Task item: In the step simulator text below, what happens when a generated step count S_t comes out negative?

Text under study:

To prime the steps for the first seven days, we simply pull from a Gamma distribution with $k=2.8$ and $\theta=3100$ as with the stationary step simulator. After that (i.e., when $t>7$ ), the step count is generated as follows:

S_{t}=C+\sum_{i=1}^{7}\beta_{i}S_{t-i}+g,\quad g\sim\Gamma(k,\theta)

(2)

where $\beta$ is the set of coefficients listed in the Mechanical Turk column of Table I, $\beta_{5}=0$ , $C=-3000$ , $k=1.1$ , and $\theta=3500$ . If $S_{t}$ is negative, it is discarded and a new value is sampled.

To verify the accuracy of the simulator, results of an experiment of 500k daily steps is presented in Figure 2, where a histogram of the resulting probability density overlays a histogram of the original Mechanical Turk data. Additionally, we performed the same regression procedure with backward elimination on this data to verify that it resulted in a model with precisely the same significant features and similar coefficients. The results can be seen in the third column of Table I, verifying that the trends in our generated data match those observed in the real-world data.

We thus have a step simulator that both 1) reflects the observed real human step distribution and 2) maintains relative correlations observed in the real human daily step data. Let us now formulate the MAB problem used for evaluating our approach.

TABLE I: Significant linear regression coefficients (

p<0.001

) for step data resulting from Mechanical Turk [18] (

n=1665

) and Step Simulator (

n=500k

) experiments.

S_{t-5}

intentionally omitted.

	OLS Regression Coefficients $\beta$
Feature	Mechanical Turk	Step Simulator
$S_{t-1}$	0.2599	0.2540
$S_{t-2}$	0.0984	0.0952
$S_{t-3}$	0.0851	0.0827
$S_{t-4}$	0.1337	0.1274
$S_{t-6}$	0.1300	0.1281
$S_{t-7}$	0.1833	0.1826

III-D MAB Arms

The step value $S_{t}$ generated for a simulated user on a given day $t$ is influenced by the arm selected by the MAB strategy. Specifically, each arm is defined by an adjustment range $[l,h]$ . When the MAB strategy selects an arm, an adjustment value $r$ is uniformly sampled from the interval $[l,h]$ , and the observed reward $\rho_{t}$ is calculated as follows:

\rho_{t}=S_{t}*(1+r)

Entries provided:
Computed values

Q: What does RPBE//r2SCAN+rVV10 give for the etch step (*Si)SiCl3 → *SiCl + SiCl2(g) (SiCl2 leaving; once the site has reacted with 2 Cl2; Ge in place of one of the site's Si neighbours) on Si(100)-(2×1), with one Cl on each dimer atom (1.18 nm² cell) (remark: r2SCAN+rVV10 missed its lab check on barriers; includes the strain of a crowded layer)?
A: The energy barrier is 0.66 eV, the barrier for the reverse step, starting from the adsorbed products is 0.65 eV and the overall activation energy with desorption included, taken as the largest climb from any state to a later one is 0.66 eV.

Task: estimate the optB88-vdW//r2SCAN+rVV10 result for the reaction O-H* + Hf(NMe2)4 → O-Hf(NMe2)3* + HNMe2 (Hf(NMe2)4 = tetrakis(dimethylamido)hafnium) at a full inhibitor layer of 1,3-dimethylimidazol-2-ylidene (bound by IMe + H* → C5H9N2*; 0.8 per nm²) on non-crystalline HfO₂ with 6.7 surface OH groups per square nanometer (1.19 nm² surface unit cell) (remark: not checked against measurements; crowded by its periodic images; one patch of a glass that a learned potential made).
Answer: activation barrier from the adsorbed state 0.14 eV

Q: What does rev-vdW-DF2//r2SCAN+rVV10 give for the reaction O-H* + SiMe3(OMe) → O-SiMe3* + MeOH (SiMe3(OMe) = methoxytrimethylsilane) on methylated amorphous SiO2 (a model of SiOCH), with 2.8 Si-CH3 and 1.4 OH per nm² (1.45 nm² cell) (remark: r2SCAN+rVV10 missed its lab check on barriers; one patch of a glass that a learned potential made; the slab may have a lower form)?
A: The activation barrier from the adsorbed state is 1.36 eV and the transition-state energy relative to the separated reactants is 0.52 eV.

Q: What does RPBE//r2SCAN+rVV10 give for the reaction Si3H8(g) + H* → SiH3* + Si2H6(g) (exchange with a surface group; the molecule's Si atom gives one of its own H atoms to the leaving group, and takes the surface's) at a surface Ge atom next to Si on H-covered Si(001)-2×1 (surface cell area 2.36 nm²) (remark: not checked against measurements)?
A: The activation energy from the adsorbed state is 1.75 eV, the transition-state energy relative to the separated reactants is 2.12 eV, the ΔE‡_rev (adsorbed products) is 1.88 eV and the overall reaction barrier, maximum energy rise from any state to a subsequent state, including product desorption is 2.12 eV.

Exercise solution: It is discarded and a new value is sampled.